Asda's Roger Burnley and Sainsbury's Mike Coupe

Asda’s Roger Burnley (left) and Sainsbury’s Mike Coupe after their merger announcement

Sainsbury’s and Asda have asked the CMA to “fast track” an investigation into their £10bn merger plans, as experts said there were huge question marks over whether the deal should be allowed to go ahead.

Mike Coupe, Sainsbury’s CEO, announced this morning that the companies would be calling for a CMA probe to go straight to a Phase 2 stage, dispensing with the normal procedure of pre-investigation talks.

Sainsbury’s Asda £10bn combination play: what we know and what it means

The proposed merger comes less than two months after rival Tesco successfully completed its £3.7bn merger with wholesale giant Booker, after it was controversially approved by the Competition and Markets Authority (CMA).

That decision is said by some to have paved the way for the latest proposed megadeal, which would give the merged group 31.4% (compared with Tesco’s 27,6%) of the market, according to the latest figures from Kantar.

Today a spokeswoman for the CMA said: “CMA notes today’s announcement that Sainsbury’s and Asda propose to merge their operations.

“This merger is likely to be subject to review by the Competition and Markets Authority (CMA).”

The authority had said earlier today it would hold preliminary discussions with the companies before a “formal investigation” began, with those talks possibly lasting several weeks.

An initial Phase 1 review would normally last for up to 40 working days, during which time the CMA would assess whether the deal could reduce competition and choice for shoppers. After this first phase, the merger could be cleared or, if a potential reduction in competition is identified, it would be referred for an in-depth, Phase 2 investigation lasting up to 24 weeks.

However, under UK laws companies can also request to fast-track the referral of merger cases to Phase 2, as did Tesco and Booker.

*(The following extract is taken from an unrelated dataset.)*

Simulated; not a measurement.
{"formula": "Ba4HgIn", "space_group": "P4/mmm", "property": "Bader charges", "method": {"name": "r²SCAN, with Bader's analysis of the density", "program": "our DFT code", "known_error": "In our tests on over 100 crystals, our DFT code's and VASP's mean charges of an element differed by 0.01 e in the median, and by about 0.3 e at most, in perchlorates, where our DFT code's match a calculation with all the electrons."}, "notes": ["Sites are numbered by element in the order of the structure's list, and are given only where an element's atoms differ by 0.05 e or more.", "A Bader charge is not an oxidation state: in a salt it's usually smaller, and in an alloy it also counts how the atoms share the space.", "Our own script averages the atoms' charges, and gives any maximum of the density on a bond between two like atoms of a non-metal or metalloid to those atoms.", "The values leave out spin–orbit coupling."], "caution": "Some of these results are doubtful; see the notes after them.", "structure": {"cell": {"a": 4.252, "c": 15.653}, "sites": [["Ba", "2g", 0, 0, 0.3705], ["Ba", "2h", 0.5, 0.5, 0.1242], ["Hg", "1a", 0, 0, 0], ["In", "1d", 0.5, 0.5, 0.5]], "relaxed_in": "r²SCAN", "starting_structure": "a calculated one from the Open Quantum Materials Database"}, "values": {"mean_charges_e": null}, "ground_state": {"method": "r²SCAN", "program": "our DFT code", "energy_above_hull_meV_per_atom": 13, "magnetic_order": "ferromagnetic", "kind_of_order_is_decided_in_this_method": false}, "notes_on_the_results": {"notes": ["A run for this analysis departs from the ground state's: a moment differs by 0.25 μB. So one of the two isn't converged, or they are in different states. For that reason its figures, which follow, don't count as the crystal's values.", "Bader charges, in e, as each element's mean: Ba +0.84, Hg −1.71 and In −1.66.", "Where an element's atoms differ, their charges by site are: Ba1 +0.91 and Ba2 +0.78.", "The atoms' regions have mean volumes, in Å³, of: Ba 43.1, Hg 54.6 and In 56.1.", "The remaining notes are on the crystal's structure and ground state.", "The magnetic order is undecided, since the lowest states are too close to rank with confidence. DFT often gives a metal weak moments that the real one lacks, so this one's may not be real."]}, "run_times": {"this_property": ["Our DFT code, r²SCAN single point with Bader charges, 2 runs (6 atoms, 400 k-points, spin-polarised): 2.5 to 5.9 min each on 4 vCPUs (Intel Xeon)."]}}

A Phase 2 investigation can result in a merger being cleared, prohibited, or allowed to proceed subject to ‘remedies’ such as the sale of parts of one or both businesses.

Analysts were split on whether the deal was likely to get CMA approval.

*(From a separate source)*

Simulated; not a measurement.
{"formula": "Cs2RbYF6", "space_group": "Fm-3m", "property": "Bader charges", "method": {"name": "r²SCAN, with Bader's analysis of the density", "program": "our DFT code", "known_error": "In our tests on over 100 crystals, our DFT code's and VASP's mean charges of an element differed by 0.01 e in the median, and by about 0.3 e at most, in perchlorates, where our DFT code's match a calculation with all the electrons."}, "notes": ["A Bader charge is not an oxidation state: in a salt it's usually smaller, and in an alloy it also counts how the atoms share the space.", "Our own script averages the atoms' charges, and gives any maximum of the density on a bond between two like atoms of a non-metal or metalloid to those atoms.", "The remaining notes are on the crystal's structure and ground state.", "A real form can lie above another if it is made at high pressure or temperature. DFT can also misrank two forms, as r²SCAN puts rutile above anatase, and hcp Co above bcc.", "The gap of a halide in r²SCAN is typically 25 to 35% too narrow, by our tests."], "caution": "The crystal's structure or ground state is in some doubt; see the notes after the results.", "values": {"mean_charges_e": {"Cs": 0.93, "Rb": 0.9, "Y": 2.35, "F": -0.85}, "mean_basin_volumes_Å3": {"Cs": 39.0, "Rb": 24.0, "Y": 12.1, "F": 18.5}}, "structure": {"cell": {"a": 9.652}, "sites": [["Cs", "8c", 0.25, 0.25, 0.25], ["Rb", "4a", 0, 0, 0], ["Y", "4b", 0.5, 0.5, 0.5], ["F", "24e", 0.2758, 0, 0]], "relaxed_in": "r²SCAN", "starting_structure": "a measured one from the Crystallography Open Database"}, "ground_state": {"method": "r²SCAN", "program": "our DFT code", "energy_above_hull_meV_per_atom": 11, "magnetic_order": "none"}, "notes_on_the_results": {"notes": ["The remaining notes are on the crystal's structure and ground state.", "The crystal lies 11 meV per atom above another structure of this formula, one from Alexandria in space group P-1."]}, "run_times": {"this_property": ["Our DFT code, r²SCAN single point with Bader charges (10 atoms, 6×6×6 k-mesh): 5 s on 4 vCPUs (AMD EPYC)."]}}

Clive Black, of Shore Capital, told The Grocer: “I can’t think of one reason why a duopoly like this could be good for customers.

“We were surprised the Tesco and Booker deal got cleared the way it did, but this is different because at least Tesco and Booker operated in different channels and Tesco achieved 30% of the market through organic growth.

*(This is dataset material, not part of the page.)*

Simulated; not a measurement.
{"formula": "MnSnS4", "space_group": "P2/m", "property": "effective masses", "method": {"name": "r²SCAN+rVV10 without spin–orbit coupling or phonons, as the bare bands' conductivity masses, averaged over each edge's carriers at 300 K", "program": "The DFT code and BoltzTraP2 26.3.1", "known_error": "We have no test on magnets, whose masses depend strongly on the functional."}, "notes": ["The layers lie in the ab plane.", "A carrier's mass is the harmonic mean over directions.", "The distance to the next band is the least at one k-point, among the states within 0.1 eV of the edge.", "The moments are held in their order, which a real crystal may have lost at 300 K. Another order, even of nearly the same energy, can halve or double a heavy mass.", "Values are capped at 50 mₑ. A heavier mass is only rough, and the interpolation's noise can make it far too light.", "The remaining notes are on the crystal's structure and ground state.", "Without a U, the gap in r²SCAN+rVV10 of a compound with moments on an open d shell can be several times too narrow.", "r²SCAN+rVV10 can choose the wrong magnetic order, or give one to a crystal that really has none."], "caution": "Some of these results are doubtful; see the notes after them.", "structure": {"cell": {"a": 6.118, "b": 3.535, "c": 5.741, "beta": 90.24}, "sites": [["Mn", "1a", 0, 0, 0], ["Sn", "1e", 0.5, 0.5, 0], ["S", "2m", 0.3141, 0, 0.2472], ["S", "2n", 0.1447, 0.5, 0.7681]], "relaxed_in": "r²SCAN+rVV10", "starting_structure": "a calculated one from the Alexandria database"}, "values": {"electron_mass_mₑ": 0.71, "electron_masses_by_direction_mₑ": {"at 13° from a": 0.42, "along b": 0.79, "at 13° from the normal to the ab plane": 1.7}, "electron_mass_within_layers_mₑ": 0.57, "electron_density_of_states_mass_mₑ": 0.82, "effective_density_of_conduction_states_at_300_K_per_cm3": 1.9e+19, "distance_to_the_next_conduction_band_of_its_spin_eV": 0.3, "hole_mass_mₑ": 1.0, "hole_masses_by_direction_mₑ": {"along c": 0.4, "along b": 2.4, "along a": "over 50"}, "hole_mass_within_layers_mₑ": 4.6, "hole_density_of_states_mass_mₑ": 2.4, "effective_density_of_valence_states_at_300_K_per_cm3": 9.5e+19, "distance_to_the_next_valence_band_of_its_spin_eV": 0.15}, "ground_state": {"method": "r²SCAN+rVV10", "program": "dft", "energy_above_hull_meV_per_atom": 46, "magnetic_order": "antiferromagnetic"}, "notes_on_the_results": {"notes": ["Holes: 0.40 mₑ along c, 2.35 along b and 92 along a, with a harmonic mean of 1.01. Within the layers the mass runs from 2.35 mₑ along b to 92 along a, with a harmonic mean of 4.57, or 4.48 with the heavier counted as 50. Their density-of-states mass, with all bands and valleys, is 2.43 mₑ. At the edge's own wavevector, the next band of its spin lies 0.19 eV lower. Among the states within 0.1 eV of the edge, that vertical distance falls to about 0.15 eV.", "The gap of these bands, 0.45 eV, is well under HSE06's, 0.83, but HSE06 can overstate the gaps of such compounds, so either may be the nearer.", "The real crystal may be a metal, without these band edges.", "The magnetic cell is twice as large as the crystal's primitive cell. That folds the bands, so the next band can be the same one, brought from another wavevector."]}, "run_times": {"this_property": ["r²SCAN+rVV10 single point with band energies, 6 runs (12 atoms, 336 k-points, spin-polarised): from 17 s (bands at 65 k-points) to 45 s (bands at 320 k-points) on 16 vCPUs (AMD EPYC), summing to 3.4 min.", "BoltzTraP2, band interpolation and Boltzmann transport (12 atoms, 14 bands, 676 irreducible k-points): 30 s on 4 vCPUs (Intel Xeon).", "Together these used 56 vCPU-minutes."]}}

“Here we are talking about two bitter rivals in exactly the same market.”

Bruno Monteyne, senior analyst at Bernstein, described the proposed deal as a “bold gamble,” adding: “This deal could easily unravel acrimoniously if the CMA sticks to its old rules and parameters.”

However, independent analyst Nick Bubb said: “The news would have been unthinkable a couple of years ago, but the bizarre decision last year by the CMA to give the Tesco/Booker deal the go-ahead without any divestments inevitably opened the path to more sector consolidation. We therefore think there’s a pretty good chance the CMA will allow the merger to proceed in the end.”